What makes you tick? Do you share any passions with your children? One of the many things I love about being a mother of teenagers is discovering shared interests that help to cement our relationship as adults and as a family.
As parents we are all guilty of enrolling our children from an early age in a multitude of clubs under the guise that it will be “good for them”, whilst waiting quietly in the wings to see which ones stick and if we have a child prodigy on our hands – oh if only!
Those early day activities do have a role to play but the real moment of discovery comes with the secondary parenting stage when our children cast off the shackles of stage one parenting and start to own and nurture their own interests in a grab for independence of mind and spirit. It is a moment of childhood metamorphosis.
It is wonderful to see them hit on something that ignites a spark and for which they truly develop not just a liking but a passion. It is even better, however, if that something also interests you and will therefore connect you as individuals with a shared interest, rather than simply as a parent and child.
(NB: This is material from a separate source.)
DFT results

amorphous SiO2 surface bearing 4.1 OH groups per nm², reaction C4H12NSi* + NH3 → C4H14N2Si + H* at a full inhibitor layer of bis(dimethylamino)dimethylsilane (bound by SiMe2(NMe2)2 + H* → SiC4H12N* + C2H7N; 2.1 per nm²), 1.45 nm² slab cell, gas phase at 10 Pa | transition-state theory on HSE06-D3(BJ)//r2SCAN+rVV10 (remark: r2SCAN+rVV10 missed its lab check on layers' densities and losses; one patch of a glass that a learned potential made; the slab has a lower form) | Arrhenius activation energy of the reaction from the adsorbed state at 250 °C 1.14 eV | log10 of the rate constant from the adsorbed state in s⁻¹ at 250 °C 0.0 | log10 of the back-reaction rate constant in s⁻¹ at 250 °C 4.6 | E_a for desorption of the gaseous product (Arrhenius, 250 °C) 1.04 eV | lg(k_des/s⁻¹) for gaseous product desorption, T = 250 °C 8.7 | log10 of the reactive sticking probability at 250 °C -13.3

Of course with a boy and a girl in the house it is natural to assume the father will do all the boy stuff and the mother all the girl stuff, but that is an outdated viewpoint and certainly not the case in our house. I would be lying, however, if I said my eldest teenager’s passions for rugby and cricket ignite a spark in me, but nevertheless I am genuinely interested in what it means to him. So over the years that has meant standing in the back garden and helping out whilst he practises his passing (rugby) or bowling (cricket), turning up to support him when he is playing, trying to understand the rules and taking an interest in the detailed match analysis that always follows every game. Sport excites him and is a big part of him I cannot ignore if I am to understand and connect with him, although sports trivia and inside sporting jokes are clearly the preserve of my husband as are trips to watch live games or to play a round of golf.
Sport aside, on a more frivolous level we also love shopping together (yah!) a male in the house that loves to look good after a wasted decade spent trying to persuade my husband that clothes maketh the man and are not just a necessity for covering nudity, is a relief I cannot quite describe. My son has helped me to decide on many an outfit over the years and was my chosen shopping companion when buying my all important shoes for my 50th this year. My husband would say it is a shallow shared interest of course but I beg to differ.
Sadly my eldest does not share my passion for reading, the theatre or art. Over the years we have forced books upon both our teens but with our eldest it has been clear since primary that reading would always be a means to an end for him and not a pleasure. A Freddie Flintoff biography remains to this day his favourite read of all time – as an English graduate I have despaired! Similarly, with the theatre whilst we have enjoyed many a family excursion to national and local theatre, aside from a pantomine featuring the dance group Diversity after their success on Britain’s Got Talent, it really hasn’t flicked his switch but it doesn’t mean we have given up – it is just a case of finding a compromise sometimes and we have had a few wins amidst the fails War Horse, Le Cirque du Soleil to name a few.
These passions of mine are all the reserve of my shared interests with my youngest teen who devours books by the truckload, adores drama from the perspective of a spectator, performer and director and is very happy to wile away several hours with me at the RA , the Tate or our local art galleries and has even started her own mini art collection as a result.
Similarly with my daughter, however, despite our female connection she shares a fistful of interests with her father I can’t get close to. Sci-Fi for one, YouTubers with extraordinary names, the Marvel Universe and Gaming and as she reminded me only this morning, it was as a result of my husband spending hours at a time making up stories with her toys and shooting videos that ignited her love of filming.
It is impossible for everyone in a family to like all of the same things but to survive the next phase of parenting and beyond it is essential to have some areas of common ground. It is our areas of shared interest that give not only our family our identity but the relationships within it too. If I think about my relationship with my parents now in their 70’s, my mother’s absolute love is gardening and it is through her that I have developed my own interest. Growing up in Norfolk, outdoor coastal walks were a regular occurence and gave us the chance to come together as a family and this is something I still enjoy not only with my parents when I visit, but also in London with my own family, even if the views don’t involve the sea.
As a family we have clocked up some fabulous experiences together including our Super Saturday experience at the 2012 Olympics and an array of moments from travelling and exploring different countries and cultures, something again that my own parents engendered in me during my childhood. Comedy is also a shared passion and we all relish a night being entertained either from the comfort of our sofa or live at comedy clubs or the big venues with the likes of Michael McIntrye and Jack Whitehall – a new introduction for me by my teens in fact.
The truth is, however, it doesn’t even need to be complicated, some of our best moments together have been enjoying a wet and windy walk around the common or sitting around a table playing a card or board game (Scrabble brings out the worst in all of us) and binge watching on Eastenders or Come Dine With Me whilst waiting for my own culinary masterpiece to materialise (think Wendy of Butterflies fame – if you are old enough of course!)
Parenting teenagers is a distinctive journey and the value of shared interests is nowhere more apparent than at this stage – they will provide a multitude of unforgettable experiences and are ultimately the glue that will bind you together for the stage beyond.